Key considerations for manager nodes:
- Deploy an odd number of manager nodes (3, 5, or 7)
- Distribute manager nodes across different availability zones or failure domains
- Manager nodes should have stable network connectivity between them
Manager quorum requirements:
Total Manager Nodes | Quorum (Majority) | Maximum Failures Tolerated |
---|---|---|
1 | 1 | 0 |
3 | 2 | 1 |
5 | 3 | 2 |
7 | 4 | 3 |
While you can technically have 2, 4, or 6 manager nodes, these configurations don't improve fault tolerance over the next lower odd number.
Setting Up a Highly Available Swarm Cluster
Let's walk through the process of creating a highly available Docker Swarm cluster with multiple manager and worker nodes.
Prerequisites
- Multiple servers (physical or virtual) with Docker installed
- Network connectivity between all nodes
- Basic understanding of Docker and command-line operations
Step 1: Initialize the Swarm on the First Manager Node
# On the first manager node
docker swarm init --advertise-addr <MANAGER-IP>
Example output:
Swarm initialized: current node (dxn1zf6l61qsb1josjja83ngz) is now a manager.
To add a worker to this swarm, run the following command:
docker swarm join --token SWMTKN-1-49nj1cmql0jkz5s954yi3oex3nedyz0fb0xx14ie39trti4wxv-8vxv8rssmk743ojnwacrr2e7c 192.168.99.100:2377
To add a manager to this swarm, run 'docker swarm join-token manager' and follow the instructions.

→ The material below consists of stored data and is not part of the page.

# Ion migration: Na2Cu4TeCl8, polymorph S777

The nominal charges in Na2Cu4TeCl8 are Na +1, Cu +2, Te -2 and Cl -1.

Barriers to a vacancy's hops by the climbing-image nudged elastic band, and its diffusion by molecular dynamics, in a learned interatomic potential that is given the cell's charge. It asks whether any ion moves easily enough to conduct. Only single vacancies are followed. Interstitials, the cost of making a vacancy, its trapping by dopants, grain boundaries and electronic conduction are left out, and the nuclei are classical. In the r²SCAN+rVV10 relaxation this structure had no gap, though another spin order or a hybrid functional may open one. In a true metal the charges are only nominal, and a real vacancy would be screened. Runs with vacancies were made only for Na, which needn't be the most mobile ion. No barrier was checked in DFT.

## The cell

The hops below are between the numbered atoms of the cell as the potential relaxed it.

Relaxed again in the learned potential, the cell has 15 atoms, with a = 3.706, b = 9.074 and c = 9.946 Å, α = 93.3°, β = 100.4° and γ = 92.1°. Its volume is 21.870 Å³ per atom, 0.9% more than in r²SCAN+rVV10. This is the smallest cell with its shortest edges, and all directions below refer to it.

| Atom | Element | x | y | z |
| --- | --- | --- | --- | --- |
| 1 | Na | 0.9017 | 0.0803 | 0.8274 |
| 2 | Na | 0.0402 | 0.8467 | 0.1279 |
| 3 | Cl | 0.4692 | 0.9626 | 0.9760 |
| 4 | Cl | 0.3713 | 0.2875 | 0.7483 |
| 5 | Cl | 0.9725 | 0.5729 | 0.9566 |
| 6 | Cl | 0.8373 | 0.0328 | 0.5510 |
| 7 | Cl | 0.6675 | 0.3956 | 0.4815 |
| 8 | Cl | 0.3488 | 0.7140 | 0.6515 |
| 9 | Cl | 0.1099 | 0.1372 | 0.2801 |
| 10 | Cl | 0.6236 | 0.7231 | 0.2953 |
| 11 | Cu | 0.3899 | 0.5381 | 0.8059 |
| 12 | Cu | 0.7975 | 0.7618 | 0.5286 |
| 13 | Cu | 0.2415 | 0.2185 | 0.5158 |
| 14 | Cu | 0.6066 | 0.4701 | 0.2603 |
| 15 | Te | 0.0272 | 0.3447 | 0.1209 |

## Hops of an Na vacancy

Taking out one Na ion leaves a cell of charge -1, by the nominal charges, and that was given to the potential. The box was 3×2×2 cells, with 180 sites and a width of 10.9 Å. All energies are differences at one charge. In P1 the cell's 2 Na sites are of 2 kinds, with 5 distinct hops of up to 6.5 Å. All were calculated. A longer hop, or a way through another element's sites, can be easier, so the barriers below are upper bounds in that respect.

For each hop both ends were relaxed, and a band of seven images between them was relaxed with its highest image climbing to the saddle, until no nudged force was over 0.03 eV/Å. Each band follows, with the moving ion's fractional coordinates. Energies are measured from the lowest point of all the bands, which is the vacancy's lowest form and can lie between two sites. A band can settle on a ridge or fail to converge, so those that failed, and those within 0.25 eV of the highest crossing, were tried twice more from other starts. The lowest is kept.

Hop 1 takes the ion from the site of atom 1 in cell [−1 0 0] to that of atom 1. At the highest image its neighbours are Cl at 2.48, Cl at 2.67, Cl at 2.69, Cl at 2.84, Cl at 3.17, Cu at 3.38 Å. The tries that converged had saddles at 0.457, 0.457 and 0.459 eV.

| Path (Å) | x | y | z | Energy (eV) |
| --- | --- | --- | --- | --- |
| 0.00 | -0.067 | 0.077 | 0.828 | 0.166 |
| 0.57 | -0.036 | 0.058 | 0.821 | 0.180 |
| 1.15 | 0.032 | 0.021 | 0.809 | 0.245 |
| 1.72 | 0.150 | 0.000 | 0.792 | 0.370 |
| 2.29 | 0.280 | -0.002 | 0.775 | 0.457 |
| 2.99 | 0.428 | 0.002 | 0.766 | 0.430 |
| 3.70 | 0.597 | 0.010 | 0.782 | 0.373 |
| 4.42 | 0.771 | 0.037 | 0.807 | 0.217 |
| 5.15 | 0.869 | 0.075 | 0.826 | 0.166 |

Hop 2 takes the ion from the site of atom 2 in cell [−1 0 0] to that of atom 2. At the highest image its neighbours are Cl at 2.52, Cl at 2.58, Cl at 2.75, Cl at 2.92, Cl at 3.81, Cl at 3.83 Å. The tries that converged had saddles at 0.629, 0.554 and 0.631 eV.

| Path (Å) | x | y | z | Energy (eV) |
| --- | --- | --- | --- | --- |
| 0.00 | -0.925 | 0.848 | 0.129 | 0.138 |
| 0.74 | -0.892 | 0.856 | 0.131 | 0.160 |
| 1.49 | -0.754 | 0.886 | 0.146 | 0.308 |
| 2.24 | -0.572 | 0.921 | 0.161 | 0.510 |
| 3.02 | -0.401 | 0.935 | 0.161 | 0.554 |
| 3.70 | -0.253 | 0.911 | 0.143 | 0.471 |
| 4.37 | -0.117 | 0.878 | 0.130 | 0.254 |
| 5.02 | -0.025 | 0.853 | 0.127 | 0.155 |
| 5.67 | 0.002 | 0.847 | 0.127 | 0.140 |

Hop 3 takes the ion from the site of atom 2 in cell [1 −1 1] to that of atom 1. At the highest image its neighbours are Cl at 2.49, Cl at 2.49, Cl at 2.64, Cl at 3.53, Cl at 3.56, Cu at 3.65 Å. The tries that converged had saddles at 0.417, 0.416 and 0.533 eV.

| Path (Å) | x | y | z | Energy (eV) |
| --- | --- | --- | --- | --- |
| 0.00 | 1.035 | -0.150 | 1.120 | 0.167 |
| 0.62 | 1.009 | -0.162 | 1.093 | 0.190 |
| 1.24 | 0.963 | -0.167 | 1.040 | 0.313 |
| 1.87 | 0.925 | -0.163 | 0.978 | 0.416 |
| 2.58 | 0.902 | -0.150 | 0.910 | 0.346 |
| 3.30 | 0.898 | -0.120 | 0.854 | 0.246 |
| 4.02 | 0.886 | -0.063 | 0.819 | 0.193 |
| 4.73 | 0.884 | 0.010 | 0.817 | 0.168 |
| 5.43 | 0.900 | 0.070 | 0.830 | 0.138 |

Hop 4 takes the ion from the site of atom 2 in cell [0 −1 1] to that of atom 1. At the highest image its neighbours are Cl at 2.52, Cl at 2.64, Cl at 2.80, Te at 3.05, Na at 3.11, Cl at 3.15 Å.

| Path (Å) | x | y | z | Energy (eV) |
| --- | --- | --- | --- | --- |
| 0.00 | 0.039 | -0.149 | 1.124 | 0.166 |
| 1.77 | 0.102 | -0.129 | 1.137 | 0.079 |
| 3.53 | 0.215 | -0.043 | 1.119 | 0.726 |
| 5.30 | 0.244 | 0.096 | 1.022 | 1.162 |
| 8.88 | 0.001 | 0.097 | 0.856 | 0.219 |
| 12.47 | -0.026 | 0.094 | 0.816 | 0.000 |
| 16.06 | 0.926 | 0.097 | 0.817 | 0.003 |
| 19.62 | 0.881 | 0.087 | 0.829 | 0.104 |
| 23.19 | 0.900 | 0.076 | 0.831 | 0.138 |

Hop 5 takes the ion from the site of atom 2 in cell [2 −1 1] to that of atom 1. At the highest image its neighbours are Cl at 2.45, Cl at 2.62, Cl at 2.77, Cu at 2.90, Cl at 3.07, Na at 3.31 Å.

| Path (Å) | x | y | z | Energy (eV) |
| --- | --- | --- | --- | --- |
| 0.00 | 2.041 | -0.150 | 1.126 | 0.168 |
| 1.09 | 1.943 | -0.174 | 1.077 | 0.307 |
| 2.18 | 1.791 | -0.193 | 0.994 | 0.681 |
| 3.25 | 1.636 | -0.193 | 0.906 | 0.960 |
| 4.32 | 1.389 | -0.190 | 0.874 | 1.230 |
| 5.33 | 1.151 | -0.156 | 0.843 | 0.861 |
| 6.35 | 0.984 | -0.100 | 0.814 | 0.419 |
| 7.37 | 0.912 | -0.013 | 0.810 | 0.257 |
| 8.41 | 0.894 | 0.078 | 0.829 | 0.138 |

A hop's forward barrier is its saddle less its start, and its backward one the saddle less its end. The last column is the furthest that any other atom ends from where it began, which is large when the hop rearranges its surroundings.

| Hop | Length (Å) | Start (eV) | Saddle (eV) | End (eV) | Forward (eV) | Back (eV) | Steps | Others move (Å) |
| --- | --- | --- | --- | --- | --- | --- | --- | --- |
| 1 | 3.71 | 0.166 | 0.457 | 0.166 | 0.292 | 0.292 | 47 | 0.23 |
| 2 | 3.71 | 0.138 | 0.554 | 0.140 | 0.416 | 0.414 | 57 | 0.24 |
| 3 | 3.73 | 0.167 | 0.416 | 0.138 | 0.249 | 0.278 | 46 | 0.17 |
| 4 | 5.23 | 0.166 | 1.162 | 0.138 | 0.996 | 1.025 | 290 | 0.18 |
| 5 | 5.30 | 0.168 | 1.230 | 0.138 | 1.062 | 1.093 | 59 | 0.16 |

The energy along 5 hops of an Na vacancy in polymorph S777, with a point for each image of the band. The coloured ones are those that first open a way across the crystal.

The ends also give a vacancy's energy on each kind of site. Where the lowest and highest differ, the vacancy can relax in more than one way.

| Atoms | Lowest end (eV) | Highest end (eV) |
| --- | --- | --- |
| 2 | 0.138 | 0.140 |
| 1 | 0.166 | 0.168 |

An easy hop may only rattle a vacancy between two sites. So the hops and their copies under the symmetry were added in order of their saddles, until they joined a site to its own image in another cell. That saddle, measured from the lowest vacancy, is the barrier to crossing the crystal.

| Crosses | Barrier (eV) | Set by hop |
| --- | --- | --- |
| along [1 0 0] | 0.457 | 1 |

The Na sites of polymorph S777 (outlined) and the hops between them whose saddles lie at most 0.46 eV above the lowest vacancy, drawn as straight lines and coloured by that height. They cross the crystal along [1 0 0]. The black outline is the smallest cell (a, b, c = 3.71, 9.07, 9.95 Å; α, β, γ = 93°, 100°, 92°), whose axes needn't be the conventional cell's. Hops that overlap in projection may lie at different depths.

A vacancy's strain and charge reach its images, so the limiting hop was found again in 5×3×2 cells (450 sites, 18.2 Å wide). The largest of the changes in a hop's forward barrier, its backward barrier and its saddle's height above the band's lowest point is taken as the error, or 0.01 eV if it's less.

| Hop | The band's energies in the larger box (eV) | Forward and back there (eV) | In the first box (eV) |
| --- | --- | --- | --- |
| 1 | 0.000, 0.034, 0.164, 0.258, 0.225, 0.194, 0.109, 0.015, 0.000 | 0.258, 0.258 | 0.292, 0.292 |

An Na vacancy crosses the crystal along [1 0 0] over 0.46 ± 0.03 eV. The error is the change in the limiting hop's own barrier in a larger box,
  though a way in more directions may need an earlier row's hop too, and share its error. It leaves out any change in that hop's height above the lowest vacancy, and the potential's own error. No chain of the hops tried crosses it in another direction.

The ± doesn't cover this: Na's barriers include 0.14 eV (30% of the easiest) by which the lowest point, partway along a band, lies below every vacancy on a site, and the other atoms move 8 Å on the way there from the band's nearer end (the root of their summed squares), so it may be a rearrangement of the crystal rather than a form of the vacancy, and the barriers could then be too high by up to as much.

With no vacancies put in, no diffusion of Na through the framework was resolved in 40 ps at up to 450 K.

## Hops of a Cl vacancy

Taking out one Cl ion leaves a cell of charge +1, by the nominal charges, and that was given to the potential. The box was 3×2×2 cells, with 180 sites and a width of 10.9 Å. All energies are differences at one charge. In P1 the cell's 8 Cl sites are of 8 kinds, with 106 distinct hops of up to 6.5 Å. The shortest, and any others needed to join the sites, were calculated, 25 in all. A longer hop, or a way through another element's sites, can be easier, so the barriers below are upper bounds in that respect.

For each hop both ends were relaxed, and a band of seven images between them was relaxed with its highest image climbing to the saddle, until no nudged force was over 0.03 eV/Å. Each band follows, with the moving ion's fractional coordinates. Energies are measured from the lowest point of all the bands, which is the vacancy's lowest form and can lie between two sites. A band can settle on a ridge or fail to converge, so those that failed, and those within 0.25 eV of the highest crossing, were tried twice more from other starts. The lowest is kept.

Hop 1 takes the ion from the site of atom 9 in cell [1 0 0] to that of atom 6. At the highest image its neighbours are Cu at 2.18, Na at 2.76, Cl at 3.25, Cl at 3.25, Cl at 3.30, Cl at 3.45 Å. The tries that converged had saddles at 0.814, 0.801 and 0.802 eV.

| Path (Å) | x | y | z | Energy (eV) |
| --- | --- | --- | --- | --- |
| 0.00 | 1.110 | 0.139 | 0.294 | 0.259 |
| 0.79 | 1.132 | 0.139 | 0.284 | 0.270 |
| 1.55 | 1.082 | 0.125 | 0.298 | 0.338 |
| 2.30 | 1.018 | 0.085 | 0.334 | 0.646 |
| 3.03 | 0.965 | 0.042 | 0.381 | 0.801 |
| 3.64 | 0.934 | 0.025 | 0.427 | 0.705 |
| 4.25 | 0.900 | 0.023 | 0.477 | 0.574 |
| 4.85 | 0.870 | 0.024 | 0.515 | 0.443 |
| 5.45 | 0.854 | 0.030 | 0.536 | 0.418 |

Hop 2 takes the ion from the site of atom 7 in cell [0 0 0] to that of atom 4. At the highest image its neighbours are Cu at 2.22, Cu at 2.27, Cl at 3.23, Cl at 3.24, Cl at 3.33, Cu at 3.37 Å. The tries that converged had saddles at 0.819, 0.954 and 0.821 eV.

| Path (Å) | x | y | z | Energy (eV) |
| --- | --- | --- | --- | --- |
| 0.00 | 0.645 | 0.399 | 0.481 | 0.001 |
| 0.70 | 0.626 | 0.407 | 0.493 | 0.084 |
| 1.42 | 0.608 | 0.415 | 0.509 | 0.321 |
| 2.13 | 0.588 | 0.419 | 0.559 | 0.713 |
| 2.83 | 0.556 | 0.416 | 0.610 | 0.749 |
| 3.52 | 0.529 | 0.389 | 0.654 | 0.819 |
| 4.63 | 0.423 | 0.322 | 0.717 | 0.583 |
| 5.73 | 0.390 | 0.296 | 0.736 | 0.477 |
| 6.82 | 0.385 | 0.291 | 0.738 | 0.492 |

Hop 3 takes the ion from the site of atom 6 in cell [−1 0 0] to that of atom 4. At the highest image its neighbours are Cu at 2.20, Na at 2.53, Na at 2.70, Cl at 3.38, Cl at 3.52, Cl at 3.66 Å. The tries that converged had saddles at 0.538, 0.539 and 0.575 eV.

| Path (Å) | x | y | z | Energy (eV) |
| --- | --- | --- | --- | --- |
| 0.00 | -0.136 | 0.036 | 0.563 | 0.000 |
| 0.90 | -0.096 | 0.040 | 0.575 | 0.072 |
| 1.81 | -0.015 | 0.058 | 0.597 | 0.278 |
| 2.72 | 0.116 | 0.091 | 0.631 | 0.440 |
| 3.63 | 0.230 | 0.159 | 0.667 | 0.538 |
| 4.75 | 0.318 | 0.242 | 0.717 | 0.320 |
| 5.88 | 0.329 | 0.255 | 0.734 | 0.252 |
| 7.01 | 0.350 | 0.282 | 0.740 | 0.311 |
| 8.14 | 0.348 | 0.275 | 0.745 | 0.260 |

Hop 4 takes the ion from the site of atom 9 in cell [0 0 0] to that of atom 7. At the highest image its neighbours are Cu at 2.22, Cu at 2.32, Cu at 3.19, Te at 3.20, Cl at 3.29, Cl at 3.32 Å. The tries that converged had saddles at 0.884, 0.882 and 0.883 eV.

| Path (Å) | x | y | z | Energy (eV) |
| --- | --- | --- | --- | --- |
| 0.00 | 0.148 | 0.146 | 0.289 | 0.493 |
| 0.52 | 0.183 | 0.162 | 0.296 | 0.500 |
| 1.05 | 0.243 | 0.189 | 0.307 | 0.586 |
| 1.59 | 0.308 | 0.225 | 0.322 | 0.759 |
| 2.15 | 0.372 | 0.256 | 0.342 | 0.822 |
| 2.71 | 0.458 | 0.283 | 0.375 | 0.882 |
| 3.39 | 0.559 | 0.325 | 0.419 | 0.679 |
| 4.06 | 0.624 | 0.368 | 0.457 | 0.469 |
| 4.72 | 0.648 | 0.389 | 0.473 | 0.425 |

Step 2: Add More Manager Nodes
Generate a manager join token on the first manager:
# On the first manager node
docker swarm join-token manager
Example output:
To add a manager to this swarm, run the following command:
docker swarm join --token SWMTKN-1-49nj1cmql0jkz5s954yi3oex3nedyz0fb0xx14ie39trti4wxv-2tviqzd7f9f1u3lb0s1ec7t67 192.168.99.100:2377
Run the provided command on each server that should become a manager:
# On each additional manager node
docker swarm join --token SWMTKN-1-49nj1cmql0jkz5s954yi3oex3nedyz0fb0xx14ie39trti4wxv-2tviqzd7f9f1u3lb0s1ec7t67 192.168.99.100:2377
Step 3: Add Worker Nodes
Generate a worker join token on any manager:
# On any manager node
docker swarm join-token worker
Run the provided command on each server that should become a worker:
# On each worker node
docker swarm join --token SWMTKN-1-49nj1cmql0jkz5s954yi3oex3nedyz0fb0xx14ie39trti4wxv-8vxv8rssmk743ojnwacrr2e7c 192.168.99.100:2377
Step 4: Verify the Swarm Cluster
Check the status of your Swarm cluster:
# On any manager node
docker node ls
Example output:
ID HOSTNAME STATUS AVAILABILITY MANAGER STATUS ENGINE VERSION
dxn1zf6l61qsb1josjja83ngz * manager1 Ready Active Leader 20.10.8
6ltenfc51yfr1la31kp4lr02v manager2 Ready Active Reachable 20.10.8
8jv3tlfpvyej4f2dnuqcm7vge manager3 Ready Active Reachable 20.10.8
a37md5239ny976w3qyydnr45t worker1 Ready Active 20.10.8
b96xc9mknqr3fctx9b7welxr5 worker2 Ready Active 20.10.8
High Availability Service Deployment
Now that we have a highly available swarm infrastructure, let's look at how to deploy services with high availability in mind.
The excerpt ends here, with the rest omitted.